International Mortgages – what you need to know

Choosing to buy a property abroad can be a complicated process, though it varies from country to country. As well as finding the perfect property, there may be things like a language barrier to navigate, extra fees and taxes to consider, and a different buying procedure to the UK.
Sorting finances is at the top of the list in order to secure the funds to purchase a new home. International mortgages are, in many ways, exactly the same as taking out a UK mortgage: an amount is agreed with the lender, terms of repayment are laid out and a deposit is required. Also, get a mortgage offer in principle before agreeing to a purchase, and engage the help of a professional with experience in expatriate house buying in the country of choice.

Where to borrow from

It’s possible to get a mortgage for an international property using a service based in the country (which is a good option if buying after relocating and already settled in the country), or through an international subsidiary of a UK bank. For example, HSBC offers banking services, including home buying, through its subsidiaries in Turkey, Malta and France. It is worth speaking to UK banks as part of the relocation process to see if they can offer any help. This can ensure a familiar process, support with documents produced in a different language and English-speaking advisors.
It is worth considering local lenders too, especially after residence has been established and a credit history built up. These can sometimes offer better rates. Find a broker to help sift through the various mortgages available; there are dedicated services for British expatriates looking to buy property abroad. One of these is, which can help foreign nationals buy in most countries around the world.

Preparation is key

Much like getting a UK mortgage, being prepared in advance is important. The first thing to consider is what costs are involved. There will be a deposit required, which will usually be around 30%, though some countries and lenders may progress with a 20% deposit. Also, consider the mortgage term, which may be restricted by age in some countries. This is where a specialist mortgage advisor and legal expert can help to navigate the local laws and regulations.
Other fees that need to be included including legal fees for paying for brokers, solicitors and lawyers as needed.

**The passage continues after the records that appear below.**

First-principles data

Crystal, Symmetry, Case, Method, Result, experiment
Pb2SeS, R-3m, "temperature: 600, bands: hse06, doping: 20", "Boltzmann transport in two models of scattering (r2SCAN's bands fitted to HSE06's, with spin-orbit coupling)", two-signed Seebeck coefficient at 600 K -8 uV/K, -
Zn2ScSbO6, R3, temperature: 300, HSE06, HSE06 κph(300 K) along the crystallographic c axis from the Peierls–Boltzmann equation 4.56 W/mK, -
BiZrRuO₆, #149, temperature: 300, PBEsol, "four-phonon scattering fraction for heat-carrying phonons at 300 K (BTE, PBEsol) 10.4 %; mean free path at which the normalised cumulative κph reaches 0.5 at 300 K in PBEsol BTE calculations 22.5 nm", -
KSrCu₂Te₄, #107, -, r2SCAN+rVV10, volume per atom 27.5 Å3/atom, -
Li₂B₂S₅, #63, -, r2SCAN+rVV10, shear modulus of elasticity 10 GPa; modulus of elasticity 27 GPa, -
ZrSnO₄, #65, -, r2SCAN+rVV10, calculated density 6.10 g/cm3; formation energy with respect to competing phases 48 meV per atom; cohesive energy (E_coh) 6.30 eV per atom, -
MgP₂, #33, -, Boltzmann equation in the hybrid HSE06, "fractional contribution of the wave-like channel to κph at T = 300 K (BTE, HSE06 force constants) 0.87 %; κL,max/κL,min at 300 K (HSE06, BTE) 1.38; κL along the lowest-κ direction at 300 K (HSE06, BTE) 11.73 W/mK; phonon ⟨Γ/ω⟩ at 300 K (HSE06, BTE) 0.87 %; direction-averaged lattice thermal conductivity κ_lat at 300 K from the HSE06 phonon BTE 13.66 W/mK; average lattice thermal conductivity at 300 K for a grain size of 20 nm (HSE06) 3 W/mK", -
beta-V₂O₅, -, -, HSE06+D3, calculated band-gap energy 3.02 eV, V2O5 (Pmmn): band gap 2.23 eV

First-principles data

HISS gives interstitial Co in monoclinic HfO$_{2}$ (P2$_{1}$/c) (net spin moment: 2 μB for charge +1, 1 μB for charge 0, metastable defect configuration for charge +1) (remark: this method missed its lab check) a charge-state transition level (+/0) referenced to the VBM of 5.29 eV and a charge-state transition level (+/0) under the CBM of 1.28 eV. r2SCAN+rVV10 predicts that the reaction Hf(NMe2)4 → Hf(NMe2)3* + NMe2* (Hf(NMe2)4 = tetrakis(dimethylamido)hafnium) at a full inhibitor layer of ethanol (bound by EtOH + OH* → C2H5O* + H2O; 5.6 per nm²), less one molecule per cell, on model native oxide of Cu: Cu$_{2}$O(100), bridging OH coverage 5.6 per nm² (in-plane cell area 1.43 nm²) (remark: not checked against measurements; an unconfirmed saddle) has a transition-state level, with the zero of energy at the separated reactants of 1.23 eV and an energy barrier with respect to the adsorbed state of 1.91 eV. DFT (r2SCAN) gives an O atom (bonded to 2 In, 1 Ga and 1 Zn at 1.87 to 2.37 Å) in a-In–Ga–Zn–O with cation ratio In:Ga:Zn = 3:1:1 (pristine, quenched model 3) (remark: such values missed their lab check; a learned potential made the glass) an oxygen-17 quadrupolar coupling C_Q of 3.93 MHz and a η$_{Q}$ of 0.23. DD-PBE0 predicts that Cl interstitial in amorphous In-Zn-O (In:Zn = 1:3) (mean across sites, E$_{F}$ at CBM, reservoir ½Cl$_{2}$) (remark: a learned potential made the glass; not checked against measurements) has a defect formation energy, q = -1 of -0.52 eV. PBEsol + Landauer transport predicts that oxygen as an impurity at the asymmetrical 52.2° (3 $\bar{4}$ 0)//(2 $\bar{1}$1 10) boundary (Σ = 75) in NiAl with the CsCl structure (minimum-energy arrangement found, solute density 3.25 atoms nm⁻²) (remark: the same calculation in r2SCAN missed its lab check on pure metals' clean boundaries; includes any change in the boundary's own structure; a lower structure may exist; may depend on the cell's size; may not be converged) has a solute-induced increase in specific grain boundary resistance of 0.277 fΩ m². transition-state theory on ωB97M-V//PBE0-D3(BJ) predicts that the gas-phase reaction TaO(OiPr)3 → TaO(OH)(OiPr)2 + propene (remark: not checked against measurements) has a log10 k$_{uni}$ (s⁻¹) in the high-pressure limit at 200 °C of -12.2, a log10 k$_{uni}$ (s⁻¹) in the high-pressure limit at 300 °C of -7.5 and a log10 k$_{uni}$ (s⁻¹) in the high-pressure limit at 400 °C of -4.1. transition-state theory on rev-vdW-DF2//r2SCAN+rVV10 gives the etch step NF3(g) → F (on 2 Cu) + NF2 (on 2 Cu) (NF3 breaking its N-F bond) on clean Cu(110) (1.08 nm² slab cell) (remark: not checked against measurements) a log10 r (r in s⁻¹ per free site) from the gas phase at 1 Torr, 25 °C of 3.7, a log10 r (r in s⁻¹ per free site) from the gas phase at 1 Torr, 250 °C of 3.2 and a log10 r (r in s⁻¹ per free site) from the gas phase at 1 Torr, 600 °C of 3.1. PBE0-D3(BJ)/SMD//B3LYP-D4 gives hydrolysis of the Ge–Si bond in the SiGe cluster model GeH(OH)$_{2}$-SiH$_{3}$ by H2O in aqueous solution (neat H₂O, direct path not via an adduct, 3 added explicit H₂O) (remark: this method missed its lab check; in ωB97M-V/SMD it lies below a neighboring minimum, so is no barrier from that side) a TS2 free energy vs. free reactants (2 H transfers, 25 °C) of 143.1 kJ/mol.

Simulation summary

## BaAlSi (P-6m2), (11-20) surface, 8.6 Å film
r2SCAN results
surface energy: 0.88 J m-2

## GeC (R-3m), (11-20) surface, 16.3 Å film
PBEsol results
remark: doubtful: it includes the strain energy of another functional's geometry
surface energy: 1.52 J m-2

## GaMo4Se8(001) surface (No. 216), film thickness 15.2 Å
SevenNet-l3i5 (machine-learned potential) results
surface energy: 0.24 J m-2

## BaMg2Tl (Fm-3m), (110) surface, 10.8 Å film
r2SCAN results
remark: doubtful: it includes the strain energy of another functional's geometry
surface energy: 0.24 J m-2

At the DFT-PBEsol level, the V-Cr-Mn compound VCr2Mn (F-43m) shows a ΔH_f of -0.12 eV/atom. At the DFT (LDA) level, a sheet of Sn2Te3 (R-3m) (1 layer) shows a ΔH_f of -0.14 eV/atom. At the rSCAN level, the V-Ti-Nb-Ga compound V4TiNbGa4 (P4/m) (remark: doubtful: it includes the strain energy of another functional's geometry) shows a ΔH_f of -0.26 eV/atom. According to r²SCAN+rVV10, the Pt-Ni-Ag compound Pt4NiAg (P4/mmm) (remark: doubtful: it includes the strain energy of another functional's geometry) has a ΔH_f of -0.06 eV/atom. According to DFT-PBEsol, the Co-Mn-Al-Ga compound Co8MnAl3Ga4 (Pm-3m) has a ΔH_f of -0.41 eV/atom. According to SOGGA, the Hf-Mo-Pd compound Hf4MoPd3 (P4/mmm) (remark: doubtful: it includes the strain energy of another functional's geometry) has a ΔH_f of -0.51 eV/atom. According to DFT (LDA), Ti4CoGe3 (titanium cobalt germanide) (I4/mcm) (remark: doubtful: it includes the strain energy of another functional's geometry) has a ΔH_f of -0.63 eV/atom. According to DFT-PBEsol, the Li-Nb-Fe-Sn compound LiNbFeSn (F-43m) has a ΔH_f of -0.28 eV/atom. According to DFT-r2SCAN, Sr4In3AuN4 (I4mm) has a ΔH_f of -0.56 eV/atom. At the DFT-r2SCAN level, Ag2HgSe4Si (Pmn21) (remark: doubtful: it includes the strain energy of another functional's geometry) shows a ΔH_f of -0.31 eV/atom. At the DFT-PBEsol level, TiCoP (titanium cobalt phosphide) (Pnma) shows a ΔH_f of -1.27 eV/atom. According to optPBE-vdW, the Fe-Rh-Co-Ga compound FeRhCoGa (F-43m) (remark: doubtful: it includes the strain energy of another functional's geometry) has a ΔH_f of -0.27 eV/atom. At the DFT-r2SCAN level, Cd5HgTe6 (C2) shows a ΔH_f of -0.50 eV/atom. According to LAK, the Y-V-Ir compound Y2VIr3 (R-3m) (remark: doubtful: it includes the strain energy of another functional's geometry) has a ΔH_f of -0.94 eV/atom. At the vdW-DF-cx level, Zr4ZnCdO (zirconium zinc cadmium oxide) (P-1) (remark: doubtful: it includes the strain energy of another functional's geometry) shows a ΔH_f of -0.94 eV/atom. According to SCAN, NbAs2 (C2/m) (remark: doubtful: it includes the strain energy of another functional's geometry) has a ΔH_f of -0.60 eV/atom.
Simulation summary

Crystal	Symmetry	System	Functional	Remark	Computed band gap [eV]	lab value
Hg3AsSe4I	P63mc	at 4.5 GPa	WC	-	1.06	Hg3AsSe4I (P63mc): optical gap = 2.13 eV (taken as an indirect gap, at an unstated temperature, from a Tauc plot of absorption, on a single crystal)
PtMoSe4	P2/m	at 1 GPa	GGA-PBEsol	-	0.00	-
BN	P63/mmc	+2.4% biaxial strain in the (0001) plane	HSE03	-	4.45	unstrained BN (h-BN, P63/mmc): band gap = 5.97 eV (approximate)
β-carborundum	-	-	HSE06@PBE	-	2.26	band gap = 2.39 eV (3C)
Ni2ZnGe	Fm-3m	-	RPBE	-	0.00	-
tetragonal lead(II) titanate	-	-1.5% equibiaxial strain in (001)	r2SCANh	-	2.83	-
ordered Zr0.25Ti0.75O2	C222	-	r2SCANh	-	3.46	-
Al3SbPAs	P3m1	-	GGA-PBE	-	0.58	-
Ni2CuAl3	Pm	-	SCAN	-	0.00	-
CdPb	P-6m2	-	PBE+D3(BJ)+SOC	-	0.00	-
ZrHf3S8	-	sheet, on the lattice of ZrPb3S8	GGA-PBE	-	1.57	-
LaLuGeI2	-	sheet, +1.2% biaxial strain in its plane	GGA-PBE	-	0.38	-
anatase TiO2	I41/amd	+3% biaxial strain in the (001) plane	GW (G0W0@PBEsol)	-	3.37	unstrained TiO2 (anatase, I41/amd): band gap = 3.2 eV (bulk value)
Ba2TiTaO6	P4/mmm	-1% biaxial strain in the (001) plane	GGA-PBE	-	0.00	-
SrCdZnAs2	P3m1	+2% equibiaxial strain in (0001)	HSE	-	0.68	-
ZnPtF6	R-3	-1% uniaxial strain along [11-20]	HSE06@PBE	-	4.34	-
W2Mo2S3Se5	P3m1	+1.5% biaxial strain in the (0001) plane	HSE06@PBE	-	1.06	-
In3Cu5O4	C2/m	at 15 GPa	GGA-PBE	-	0.00	-
hexagonal-diamond germanium	P63/mmc	-	LAK	doubtful: the gap is so narrow that the bands may be crossed or inverted	0.11	-
half-Heusler HfNiSi	-	+1.5% equibiaxial strain in (001)	GW (G0W0@PBE)	-	1.18	-
SiO2	P6222	-	GGA-PBEsol	-	5.52	SiO2 (α-quartz, P3121): band gap = 8.9 eV
ordered Ga0.5In0.5N	P3m1	-	PBE0	-	2.15	Ga0.5In0.5N (alloy, wurtzite, P63mc): band gap = 1.75 eV (film, 295 K, optical absorption)
Ga3AlN3Sb	P3m1	-	HSE	-	0.00	-
normal spinel magnesium aluminium oxide	-	-	B3LYP	-	7.60	-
## trigonal Mo2Se3Te [P3m1]
rev-vdW-DF2 results
electron effective mass m*: 0.56 m₀

## LaYO3 [P2/c]
r2SCAN results
electron effective mass m*: 1.67 m₀

## trigonal In5Ga3Se8 [P3m1]
rev-vdW-DF2 results
remark: doubtful: the gap is so narrow that the bands may be inverted
electron effective mass m*: 0.07 m₀

## KBa2BiO5 [Immm], -1% biaxial strain in the (010) plane
LDA results
electron effective mass m*: 0.63 m₀

## monoclinic In2Ga4TeS3Se2 [Cm], shear strain of +1.5% between the [010] and [001] directions
rev-vdW-DF2 results
electron effective mass m*: 0.21 m₀

## triclinic Mg3HgZn2S6 [P1], P1-type order, 50% pairs of dissimilar atoms
PBEsol results
electron effective mass m*: 0.21 m₀

## orthorhombic MoW3S8 [Imm2]
GFN1-xTB (tight binding) results
electron effective mass m*: 0.77 m₀

## SrSiCl6 [Fm-3m], on the lattice of BaSiCl6
PBEsol results
electron effective mass m*: 0.47 m₀

## triclinic C6H9N5Pd [P-1], under 4 GPa
HSE06+D3(BJ) results
remark: doubtful
electron effective mass m*: 4.31 m₀

## Mo2S2SeTe, isolated sheet, ε_biax = +2.4% in plane
PBEsol results
electron effective mass m*: 0.48 m₀

## hexagonal La2Te2HF [P-6m2]
BLYP results
electron effective mass m*: 0.63 m₀

## C5H12Cl2N2Pd [P212121], at 4.5 GPa
r2SCAN results
electron effective mass m*: 5.07 m₀

## triclinic C10H6F6N2O2 [P-1], under 2 GPa
r2SCAN+D3(BJ) results
electron effective mass m*: 1.90 m₀

## orthorhombic Ti3Pd3Ge2Si [Imm2]
PBEsol results
remark: doubtful
electron effective mass m*: 1.11 m₀

## CdGaSbSe [R3m]
r2SCAN results
electron effective mass m*: 0.05 m₀

## monoclinic MgCd2Te3 [Cc], uniaxial [010] strain of +1%
r2SCAN results
electron effective mass m*: 0.14 m₀

## monoclinic Sr3Ga2As4 [C2/c], under biaxial strain of +1.6% in the (100) plane
PBEsol results
electron effective mass m*: 0.31 m₀

## rhombohedral Na4AuI5 [R-3m]
PBEsol results
remark: doubtful
electron effective mass m*: 0.30 m₀

## tetragonal carbon ditelluride [P4_2/mnm]
TASK results
remark: doubtful
electron effective mass m*: 1.06 m₀

## rhombohedral LaZnPO [R-3m]
r2SCAN results
electron effective mass m*: 0.29 m₀

## hexagonal gallium(III) phosphide, under 6 GPa
SCAN+rVV10 results
remark: doubtful
electron effective mass m*: 0.31 m₀
observed: GaP (zincblende, F-43m) at ambient pressure: electron mass = 0.35 m_e

## triclinic C4H4Cl2 [P-1], under 6 GPa
vdW-DF-cx results
electron effective mass m*: 0.78 m₀

## trigonal Mo4SeTe7 [P3m1], under biaxial strain of -1.2% in the (0001) plane
LDA results
electron effective mass m*: 0.45 m₀

## monoclinic Pb4Zn4Se2Te3S3 [Pm], constrained to the Pb4Sn4Se2Te3S3 lattice
PBEsol results
remark: doubtful: a control may not isolate what it is meant to, or may not be quite as described
electron effective mass m*: 0.46 m₀

## orthorhombic MgLaAlO4 [Aem2]
SCAN results
electron effective mass m*: 0.47 m₀

## triclinic C12H12N2Te2 [P-1], under 8 GPa
r2SCAN+D3(BJ) results
electron effective mass m*: 0.65 m₀

## tetragonal Li2TlNbO4 [I-42m]
MS-PBEl results
electron effective mass m*: 0.60 m₀

## orthorhombic K2SI3Br3 [Fmm2], under biaxial strain of +2.4% in the (001) plane
r2SCAN+D3(BJ) results
electron effective mass m*: 0.32 m₀

## monoclinic Nb3VO10 [Pm]
HISS results
electron effective mass m*: 1.90 m₀

## CdI2-type tin(IV) selenide, under biaxial strain of +0.75% in the (10-10) plane
N12-SX results
electron effective mass m*: 0.38 m₀
observed: SnSe2 (P-3m1): electron mass = 0.4 m_e (single crystal, effective mass, n-type, uncertainty 0.2)

## ilmenite cadmium metastannate, uniaxial [1-100] strain of -2.4%
PBEsol results
electron effective mass m*: 0.17 m₀

## monoclinic CdBr3 [C2]
TASK results
remark: doubtful
electron effective mass m*: 3.27 m₀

There are also different tax obligations in different countries, similar to stamp duty or other property taxes. A local bank account will be needed, and in some cases will need to hold a certain amount of funds (such as a few months’ mortgage payments).
Various documents will need to be provided, as well as proof of affordability. A legal expert can go through all of these details and help with the whole process, which is why it’s recommended to take on professional guidance.
If the funds for the deposit will be coming from a UK-based bank or savings account in Sterling to buy a property in a different currency, then the exchange rates could have an impact. These can fluctuate throughout the buying process, but it is possible to register with a currency exchange company so that a rate can be ‘locked in’ in advance, which helps with budgeting.

International mortgage rates are reasonably low, so it is worth buying a property as a long-term investment when moving to a new country. The process might seem complex, but with the right professional advice and help it can be well worth the effort.